Question:
I'm feeling empty and hopeless?
Chris A
2010-07-19 20:54:35 UTC
I'm a male about 27 years old. I'm fit/athletic, and people always compliment me and say how very handsome I am and so on....although it sounds nice and all and people often look at me and even stare me down especially guys look at me with dirty looks...and the women with a smile or curiousity but the bigger picture is....I still feel empty inside.... :(

One of my best friends has been in a relationship for the past year and he hardly ever goes out to hang with me like he used too and one of my other friends lives like an hour and a half away so I hardly see him.

Can someone advise me? The sad part is when people compliment me, they mention wow you must have like a million girls after you or you must have tons of friends....but the reality of it is, I DON'T. I often drive to different places alone, go to Starbucks, stores....and so on. I'm not one of those guys who randomly goes up to women to talk to them....and yes I have done the online dating world too....lots of confused women on there so I gave up.

#### Directions for this task
According to the post about feeling empty and hopeless, how long has one of the writer's best friends been in a relationship?

#### Collected material
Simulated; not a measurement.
{"formula": "NiRhPt", "space_group": "Cm", "property": "magnetocrystalline anisotropy and orbital moments", "method": {"name": "r²SCAN with spin–orbit coupling, by second variation with a local stand-in for r²SCAN's exchange–correlation kernel in the spins' response", "program": "dft", "known_error": "On 20 ferromagnetic metals in our tests, given their measured structures and orders, it had the measured easy direction for 15 and the anisotropy constant within a factor of two for 10, but another order can reverse its sign."}, "notes": ["Orbital moments are means over a site's atoms, within atomic spheres, in second variation, and positive where parallel to the atom's spin.", "The anisotropy field is 2K/M, the magnetic hardness is √(K/μ₀M²), and the bound on the energy product is for a coercivity as large as that field.", "With so heavy an element, second variation can be a third off a self-consistent result.", "The finest k-mesh has 14,580 points, with 56 empty bands and a smearing of 0.1 eV.", "The anisotropy is for 0 K, and includes the dipolar energy. We haven't tested the orbital moments against measurements.", "An element's sites are numbered as they come in the structure.", "The remaining notes are on the crystal's structure and ground state.", "The magnetic orders were compared without spin–orbit coupling, which is strong on Rh, and can change which is lowest.", "r²SCAN can give a metal moments that are too large, or that the real one lacks, and can choose the wrong order."], "structure": {"cell": {"a": 8.402, "b": 3.78, "c": 5.331, "beta": 107.64}, "sites": [["Ni", "2a", 0, 0, 0], ["Ni", "2a", 0.3331, 0, 0.6679], ["Rh", "2a", -0.0001, 0, 0.5048], ["Rh", "2a", 0.6691, 0, 0.3416], ["Pt", "2a", 0.3374, 0, 0.1669], ["Pt", "2a", 0.6626, 0, 0.8349]], "relaxed_in": "r²SCAN", "starting_structure": "a calculated one from the Alexandria database"}, "values": {"anisotropy_constant_MJ_per_m3": 3.17, "anisotropy_energy_meV_per_magnetic_atom": 0.4, "easy_axis": "[2 0 −3]", "hard_axis": "[0.63 0 1]", "direction_is_clear_of_the_k_point_error": true, "anisotropy_field_T": 14, "magnetic_hardness_parameter": 3.41, "bound_on_the_energy_product_kJ_per_m3": 68, "spin_magnetisation_T": 0.58, "orbital_moments_μB": {"spins along [2 0 −3]": {"Ni1": 0.031, "Ni2": 0.041, "Rh1": 0.024, "Rh2": 0.05, "Pt1": 0.06, "Pt2": 0.083}, "spins along b": {"Ni1": 0.022, "Ni2": 0.021, "Rh1": 0.044, "Rh2": 0.041, "Pt1": 0.077, "Pt2": 0.091}}}, "ground_state": {"method": "r²SCAN", "program": "dft", "energy_above_hull_meV_per_atom": 38, "magnetic_order": "ferromagnetic"}, "notes_on_the_results": {"notes": ["Spin–orbit coupling is added to the collinear state by second variation. In r²SCAN the spin moments within atomic spheres are Ni1 1.04, Ni2 1.03, Rh1 0.78, Rh2 0.71, Pt1 0.33, Pt2 0.37 μB. The magnetic atoms are taken to be those of Ni1, Ni2, Rh1 and Rh2.", "The easiest direction is [2 0 −3]. Spins along b cost 0.399 meV per magnetic atom more, and along [0.63 0 1], the hardest, 0.432. The barrier between the first two is K = 3.17 MJ/m³, to within about 0.19 from the k-points and their smearing.", "In meV per magnetic atom, the energy along b less that along [2 0 −3] is made of +0.400 from spin–orbit coupling in second variation and −0.001 from the dipolar fields of every atom's moment (without a sample's shape). Half the change in each element's spin–orbit energy is Ni +0.044, Rh +0.093, Pt +0.302. That splits what two elements cause together equally between them, and would add up to the first part if second order were exact."]}, "run_times": {"this_property": ["r²SCAN single point with force-theorem magnetic anisotropy, 3 runs (6 atoms, 540 k-points, spin-polarised): from 80 s to 12 min (14,580-point k-mesh for the non-self-consistent bands) on 16 vCPUs (AMD EPYC), summing to 18 min.", "pymatgen, Ewald sums of magnetic dipoles: 1 s on 4 vCPUs (AMD EPYC).", "Together these used 4.7 vCPU-hours."]}}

#### Your solution
For the past year.